- [Exercise] Copy out each line of the listing that has the word "PBEsol" in it.

- [Dataset]
--
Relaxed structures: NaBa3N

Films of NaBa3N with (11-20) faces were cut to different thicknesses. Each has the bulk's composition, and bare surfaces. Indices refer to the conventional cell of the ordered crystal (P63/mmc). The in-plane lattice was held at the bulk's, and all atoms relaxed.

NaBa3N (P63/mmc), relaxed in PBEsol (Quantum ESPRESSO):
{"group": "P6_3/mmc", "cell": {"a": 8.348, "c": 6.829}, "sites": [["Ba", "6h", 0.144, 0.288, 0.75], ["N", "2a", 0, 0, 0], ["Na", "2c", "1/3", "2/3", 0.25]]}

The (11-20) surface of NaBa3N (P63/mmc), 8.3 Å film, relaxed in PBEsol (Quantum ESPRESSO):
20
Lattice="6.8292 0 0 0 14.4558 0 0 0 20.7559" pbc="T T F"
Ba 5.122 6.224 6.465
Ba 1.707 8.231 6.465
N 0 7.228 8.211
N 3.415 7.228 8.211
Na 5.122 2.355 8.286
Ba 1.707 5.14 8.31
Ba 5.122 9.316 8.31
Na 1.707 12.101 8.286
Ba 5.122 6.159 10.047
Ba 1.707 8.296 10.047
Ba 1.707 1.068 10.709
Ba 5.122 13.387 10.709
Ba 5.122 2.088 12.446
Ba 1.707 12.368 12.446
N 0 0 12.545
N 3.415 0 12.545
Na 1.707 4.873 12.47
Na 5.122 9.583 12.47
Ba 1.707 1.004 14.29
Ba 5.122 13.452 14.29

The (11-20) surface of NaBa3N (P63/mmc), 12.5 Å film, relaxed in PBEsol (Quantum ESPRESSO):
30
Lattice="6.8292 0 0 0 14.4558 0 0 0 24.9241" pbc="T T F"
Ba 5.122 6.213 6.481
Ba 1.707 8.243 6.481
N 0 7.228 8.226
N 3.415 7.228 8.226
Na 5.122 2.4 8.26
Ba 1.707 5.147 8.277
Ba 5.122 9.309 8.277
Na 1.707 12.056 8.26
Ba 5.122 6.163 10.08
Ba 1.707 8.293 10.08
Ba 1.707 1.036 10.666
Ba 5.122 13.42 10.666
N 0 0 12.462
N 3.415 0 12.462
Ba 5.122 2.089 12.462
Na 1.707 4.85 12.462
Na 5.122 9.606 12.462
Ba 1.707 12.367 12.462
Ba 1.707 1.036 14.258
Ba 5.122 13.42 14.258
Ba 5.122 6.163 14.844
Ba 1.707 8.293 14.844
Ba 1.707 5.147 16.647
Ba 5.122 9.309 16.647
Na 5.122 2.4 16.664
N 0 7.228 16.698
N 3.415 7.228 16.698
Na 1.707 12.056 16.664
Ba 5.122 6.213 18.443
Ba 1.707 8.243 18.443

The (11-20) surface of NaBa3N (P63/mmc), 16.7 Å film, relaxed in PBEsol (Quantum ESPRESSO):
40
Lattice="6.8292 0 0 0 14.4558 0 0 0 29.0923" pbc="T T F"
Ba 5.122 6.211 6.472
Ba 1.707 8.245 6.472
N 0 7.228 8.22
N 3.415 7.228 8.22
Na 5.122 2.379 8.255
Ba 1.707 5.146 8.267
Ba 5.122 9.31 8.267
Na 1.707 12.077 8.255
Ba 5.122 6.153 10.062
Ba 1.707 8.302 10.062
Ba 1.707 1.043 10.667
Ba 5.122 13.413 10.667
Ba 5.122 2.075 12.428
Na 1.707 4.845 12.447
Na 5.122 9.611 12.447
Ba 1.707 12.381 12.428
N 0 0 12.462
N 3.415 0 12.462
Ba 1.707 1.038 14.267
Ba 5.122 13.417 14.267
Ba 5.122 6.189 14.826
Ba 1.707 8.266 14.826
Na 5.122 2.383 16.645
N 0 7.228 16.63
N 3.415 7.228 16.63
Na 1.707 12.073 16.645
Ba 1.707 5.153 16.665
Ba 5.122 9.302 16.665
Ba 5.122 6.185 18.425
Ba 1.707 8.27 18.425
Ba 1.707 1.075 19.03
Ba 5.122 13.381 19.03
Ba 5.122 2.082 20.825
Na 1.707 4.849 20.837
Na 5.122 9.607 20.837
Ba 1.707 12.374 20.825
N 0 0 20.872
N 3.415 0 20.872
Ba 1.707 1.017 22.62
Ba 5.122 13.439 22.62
--
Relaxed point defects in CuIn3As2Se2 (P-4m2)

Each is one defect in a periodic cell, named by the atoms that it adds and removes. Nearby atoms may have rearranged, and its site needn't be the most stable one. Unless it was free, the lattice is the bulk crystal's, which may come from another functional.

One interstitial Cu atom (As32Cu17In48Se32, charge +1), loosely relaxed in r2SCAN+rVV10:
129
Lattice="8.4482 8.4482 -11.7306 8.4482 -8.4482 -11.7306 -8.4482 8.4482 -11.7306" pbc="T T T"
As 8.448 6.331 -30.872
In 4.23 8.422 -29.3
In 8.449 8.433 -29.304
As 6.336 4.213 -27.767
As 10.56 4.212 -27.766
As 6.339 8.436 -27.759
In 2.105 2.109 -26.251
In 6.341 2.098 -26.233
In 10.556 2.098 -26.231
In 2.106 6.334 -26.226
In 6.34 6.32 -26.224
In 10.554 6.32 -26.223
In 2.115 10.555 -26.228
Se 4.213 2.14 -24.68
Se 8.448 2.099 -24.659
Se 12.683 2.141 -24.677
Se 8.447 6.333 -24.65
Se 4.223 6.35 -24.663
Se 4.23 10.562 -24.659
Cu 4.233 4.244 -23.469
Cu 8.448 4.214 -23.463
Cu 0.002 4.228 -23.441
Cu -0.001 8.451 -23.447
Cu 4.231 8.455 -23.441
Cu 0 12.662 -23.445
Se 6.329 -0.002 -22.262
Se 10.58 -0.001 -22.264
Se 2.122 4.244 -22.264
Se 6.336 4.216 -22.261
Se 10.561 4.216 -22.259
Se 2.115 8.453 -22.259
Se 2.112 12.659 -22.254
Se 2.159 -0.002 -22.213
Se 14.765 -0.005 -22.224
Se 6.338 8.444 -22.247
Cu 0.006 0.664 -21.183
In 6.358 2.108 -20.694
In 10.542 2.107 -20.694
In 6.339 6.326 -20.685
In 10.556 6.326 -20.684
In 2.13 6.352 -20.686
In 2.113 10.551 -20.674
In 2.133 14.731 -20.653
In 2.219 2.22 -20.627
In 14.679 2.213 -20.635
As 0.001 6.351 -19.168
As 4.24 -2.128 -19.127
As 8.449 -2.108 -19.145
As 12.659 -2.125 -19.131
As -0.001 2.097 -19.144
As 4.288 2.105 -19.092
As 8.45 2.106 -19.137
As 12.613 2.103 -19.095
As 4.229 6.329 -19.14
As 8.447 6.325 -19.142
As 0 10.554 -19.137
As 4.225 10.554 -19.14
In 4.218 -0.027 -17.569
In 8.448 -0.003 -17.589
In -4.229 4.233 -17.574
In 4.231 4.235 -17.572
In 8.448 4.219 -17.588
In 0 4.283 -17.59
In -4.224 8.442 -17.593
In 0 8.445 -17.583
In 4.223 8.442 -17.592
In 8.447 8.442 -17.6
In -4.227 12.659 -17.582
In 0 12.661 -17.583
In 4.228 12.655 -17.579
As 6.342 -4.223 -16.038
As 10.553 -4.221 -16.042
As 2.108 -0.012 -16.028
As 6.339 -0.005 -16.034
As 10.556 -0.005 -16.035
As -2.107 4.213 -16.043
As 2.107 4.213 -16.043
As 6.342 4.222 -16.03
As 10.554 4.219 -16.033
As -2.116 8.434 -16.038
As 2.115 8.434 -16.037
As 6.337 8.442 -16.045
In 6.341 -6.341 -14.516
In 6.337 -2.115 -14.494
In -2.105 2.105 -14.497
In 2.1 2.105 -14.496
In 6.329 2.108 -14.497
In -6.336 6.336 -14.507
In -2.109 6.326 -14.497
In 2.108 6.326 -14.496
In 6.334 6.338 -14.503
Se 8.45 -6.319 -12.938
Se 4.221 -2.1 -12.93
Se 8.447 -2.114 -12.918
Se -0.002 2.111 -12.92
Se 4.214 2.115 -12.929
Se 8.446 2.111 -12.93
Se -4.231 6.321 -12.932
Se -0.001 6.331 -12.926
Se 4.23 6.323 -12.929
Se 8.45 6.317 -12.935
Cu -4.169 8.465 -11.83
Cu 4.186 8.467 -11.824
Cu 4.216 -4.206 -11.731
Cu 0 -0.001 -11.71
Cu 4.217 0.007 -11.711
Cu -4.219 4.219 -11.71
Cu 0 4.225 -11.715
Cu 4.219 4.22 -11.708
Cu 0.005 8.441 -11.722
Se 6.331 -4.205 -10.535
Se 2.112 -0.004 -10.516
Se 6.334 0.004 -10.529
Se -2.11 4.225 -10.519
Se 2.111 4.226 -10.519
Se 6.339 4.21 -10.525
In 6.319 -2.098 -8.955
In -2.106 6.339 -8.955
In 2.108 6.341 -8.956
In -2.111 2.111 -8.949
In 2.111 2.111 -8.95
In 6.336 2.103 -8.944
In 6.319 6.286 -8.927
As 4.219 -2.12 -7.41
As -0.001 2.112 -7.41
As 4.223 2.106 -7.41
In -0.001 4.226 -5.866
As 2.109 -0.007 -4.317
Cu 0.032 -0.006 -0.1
--
- [Completed task]
NaBa3N (P63/mmc), relaxed in PBEsol (Quantum ESPRESSO):
The (11-20) surface of NaBa3N (P63/mmc), 8.3 Å film, relaxed in PBEsol (Quantum ESPRESSO):
The (11-20) surface of NaBa3N (P63/mmc), 12.5 Å film, relaxed in PBEsol (Quantum ESPRESSO):
The (11-20) surface of NaBa3N (P63/mmc), 16.7 Å film, relaxed in PBEsol (Quantum ESPRESSO):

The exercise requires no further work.